(TASK): According to the text on dissuading a witness or victim, which section of the California PEN discourages tampering with a victim or witness to a crime?

(EXERCISE PASSAGE):

When you are a suspect in a crime, the law prohibits you from direct contact with the witness or victim of your wrongdoing. These regulations are in place to protect those testing, reporting an offense, or aiding the investigators or DA from harassment or intimidation and encourage them to cooperate with the court.

Dissuading a witness or victim under PEN 136.1 occurs when you cause someone else to withhold their testimony or information, testify falsely, or skip a hearing after being summoned. A violation of PEN 136.1 is a criminal offense that is severely punished even if you were not engaged in its commissioning. The Los Angeles Criminal Attorney can mount a solid defense for a positive outcome if faced with these charges.

General View of Dissuading a Witness or Victim

California PEN 136.1 discourages you from dissuading, harassing, intimidating, or tampering with a victim or witness to a crime. Simply put, a PEN 136.1 violation consists of any attempts to stop a victim or witness from doing the following:

  • Recording a statement or testifying to an offense
  • Aiding the prosecutor or police in solving a crime
  • Helping the police to make an arrest

The offense of witness tampering can be filed as a misdemeanor or felony based on your case’s circumstances. You risk forty-eight months in jail or state prison incarceration when found guilty of the offense.

A PEN 136.1 contravention is a specific intent crime, meaning that you must be found guilty if you knowingly or deliberately dissuaded or intimidated a witness to injure or annoy.

Witness Tampering Elements

The court will find you guilty of a PEN 136.1 violation if they can establish the following aspects beyond reasonable certainty:

1.  You Acted Spitefully and Knowingly

Acting knowingly means doing something on purpose. And because tampering with a witness is a specific intent crime, the prosecutor should show the court that you were aware the person was a witness and that your actions towards the individual amounted to intimidation. Further, the DA must show that you knew that intimidating or dissuading a witness or a victim of a crime would prevent them from reporting or testifying before a judge. If the DA cannot prove this element, you are innocent of the charges against you.

For instance, your employer accuses you of embezzlement of funds. To clear the confusion and straighten issues, you visit your employer’s home in the middle of the night and start shouting his name. Even if you intimidated them into dropping the embezzlement charges against you by yelling, you did not do so on purpose. You intended to straighten matters and, therefore, cannot be charged with witness tampering.

Similarly, they must prove your conduct during the crime was malicious. A malicious act is performed willfully and intended to cause harm or annoyance.

(DATASET EXCERPT):
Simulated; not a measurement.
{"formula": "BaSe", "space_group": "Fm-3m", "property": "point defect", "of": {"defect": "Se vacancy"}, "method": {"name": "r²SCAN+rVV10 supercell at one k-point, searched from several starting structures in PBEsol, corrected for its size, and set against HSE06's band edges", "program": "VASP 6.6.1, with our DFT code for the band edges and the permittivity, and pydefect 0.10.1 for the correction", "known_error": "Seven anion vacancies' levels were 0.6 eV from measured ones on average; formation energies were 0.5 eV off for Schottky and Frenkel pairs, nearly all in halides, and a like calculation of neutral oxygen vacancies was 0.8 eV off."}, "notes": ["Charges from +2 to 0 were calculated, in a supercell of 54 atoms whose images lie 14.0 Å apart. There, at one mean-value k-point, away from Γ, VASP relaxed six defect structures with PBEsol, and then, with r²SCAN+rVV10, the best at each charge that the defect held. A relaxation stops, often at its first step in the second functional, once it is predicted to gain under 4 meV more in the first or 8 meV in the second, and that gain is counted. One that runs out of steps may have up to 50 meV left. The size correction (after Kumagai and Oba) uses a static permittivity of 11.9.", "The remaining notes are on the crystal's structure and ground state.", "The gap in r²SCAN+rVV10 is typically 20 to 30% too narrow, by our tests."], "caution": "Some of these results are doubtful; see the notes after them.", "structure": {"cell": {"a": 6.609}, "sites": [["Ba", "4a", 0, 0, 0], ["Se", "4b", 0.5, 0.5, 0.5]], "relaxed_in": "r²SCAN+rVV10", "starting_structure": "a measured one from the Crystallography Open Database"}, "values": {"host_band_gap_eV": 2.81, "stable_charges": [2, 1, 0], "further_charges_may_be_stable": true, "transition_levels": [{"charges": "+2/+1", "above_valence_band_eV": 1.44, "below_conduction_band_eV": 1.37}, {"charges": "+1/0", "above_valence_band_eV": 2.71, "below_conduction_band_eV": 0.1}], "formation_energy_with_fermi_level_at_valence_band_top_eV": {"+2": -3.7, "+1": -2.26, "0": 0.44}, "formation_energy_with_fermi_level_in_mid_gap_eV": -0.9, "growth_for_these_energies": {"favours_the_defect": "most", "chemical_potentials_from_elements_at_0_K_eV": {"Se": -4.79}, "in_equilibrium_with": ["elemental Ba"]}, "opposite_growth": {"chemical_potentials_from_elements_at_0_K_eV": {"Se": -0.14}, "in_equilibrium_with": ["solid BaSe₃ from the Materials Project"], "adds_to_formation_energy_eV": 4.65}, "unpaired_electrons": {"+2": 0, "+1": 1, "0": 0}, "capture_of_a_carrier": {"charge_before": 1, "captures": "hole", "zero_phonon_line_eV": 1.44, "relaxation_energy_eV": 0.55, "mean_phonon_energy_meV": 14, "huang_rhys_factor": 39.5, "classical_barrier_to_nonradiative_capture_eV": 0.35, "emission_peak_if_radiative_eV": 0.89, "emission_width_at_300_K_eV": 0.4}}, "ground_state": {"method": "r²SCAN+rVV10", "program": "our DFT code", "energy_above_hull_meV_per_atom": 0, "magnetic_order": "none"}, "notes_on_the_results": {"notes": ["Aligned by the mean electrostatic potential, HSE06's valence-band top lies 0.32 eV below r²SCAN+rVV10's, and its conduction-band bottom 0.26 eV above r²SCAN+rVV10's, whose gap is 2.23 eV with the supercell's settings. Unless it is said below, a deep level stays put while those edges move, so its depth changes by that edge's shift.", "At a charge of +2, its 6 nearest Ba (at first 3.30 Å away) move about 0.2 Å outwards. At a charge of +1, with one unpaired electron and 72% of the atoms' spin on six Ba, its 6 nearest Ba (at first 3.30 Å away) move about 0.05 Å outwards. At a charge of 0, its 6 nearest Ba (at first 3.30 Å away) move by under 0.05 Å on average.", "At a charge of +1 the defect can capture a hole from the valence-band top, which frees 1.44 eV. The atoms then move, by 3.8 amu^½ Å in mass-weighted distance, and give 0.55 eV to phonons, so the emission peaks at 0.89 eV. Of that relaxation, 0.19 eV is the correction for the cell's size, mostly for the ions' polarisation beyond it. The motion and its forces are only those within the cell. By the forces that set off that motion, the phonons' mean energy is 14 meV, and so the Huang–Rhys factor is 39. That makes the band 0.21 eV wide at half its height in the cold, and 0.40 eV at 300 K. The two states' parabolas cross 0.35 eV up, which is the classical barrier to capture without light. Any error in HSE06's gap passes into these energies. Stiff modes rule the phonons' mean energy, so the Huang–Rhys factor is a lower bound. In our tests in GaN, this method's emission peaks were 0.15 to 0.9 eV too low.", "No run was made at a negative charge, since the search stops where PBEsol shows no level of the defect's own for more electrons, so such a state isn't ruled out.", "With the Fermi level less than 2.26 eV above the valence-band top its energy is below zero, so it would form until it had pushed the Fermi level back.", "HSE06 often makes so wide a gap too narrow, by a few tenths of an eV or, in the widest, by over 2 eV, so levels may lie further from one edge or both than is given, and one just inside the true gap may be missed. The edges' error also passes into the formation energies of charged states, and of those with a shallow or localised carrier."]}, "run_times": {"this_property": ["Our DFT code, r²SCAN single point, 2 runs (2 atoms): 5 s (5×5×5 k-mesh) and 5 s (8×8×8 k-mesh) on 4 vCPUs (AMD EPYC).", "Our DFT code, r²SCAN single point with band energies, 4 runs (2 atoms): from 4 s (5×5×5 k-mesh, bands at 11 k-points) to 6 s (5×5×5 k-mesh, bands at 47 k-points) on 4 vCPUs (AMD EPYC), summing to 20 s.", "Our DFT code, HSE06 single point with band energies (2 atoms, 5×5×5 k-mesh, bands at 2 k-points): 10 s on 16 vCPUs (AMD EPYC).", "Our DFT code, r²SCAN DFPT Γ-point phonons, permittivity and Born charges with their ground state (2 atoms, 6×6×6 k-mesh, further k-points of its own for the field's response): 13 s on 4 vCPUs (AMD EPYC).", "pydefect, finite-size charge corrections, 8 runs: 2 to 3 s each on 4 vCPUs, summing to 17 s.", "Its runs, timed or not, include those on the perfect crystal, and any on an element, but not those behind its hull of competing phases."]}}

(EXERCISE OUTPUT): PEN 136.1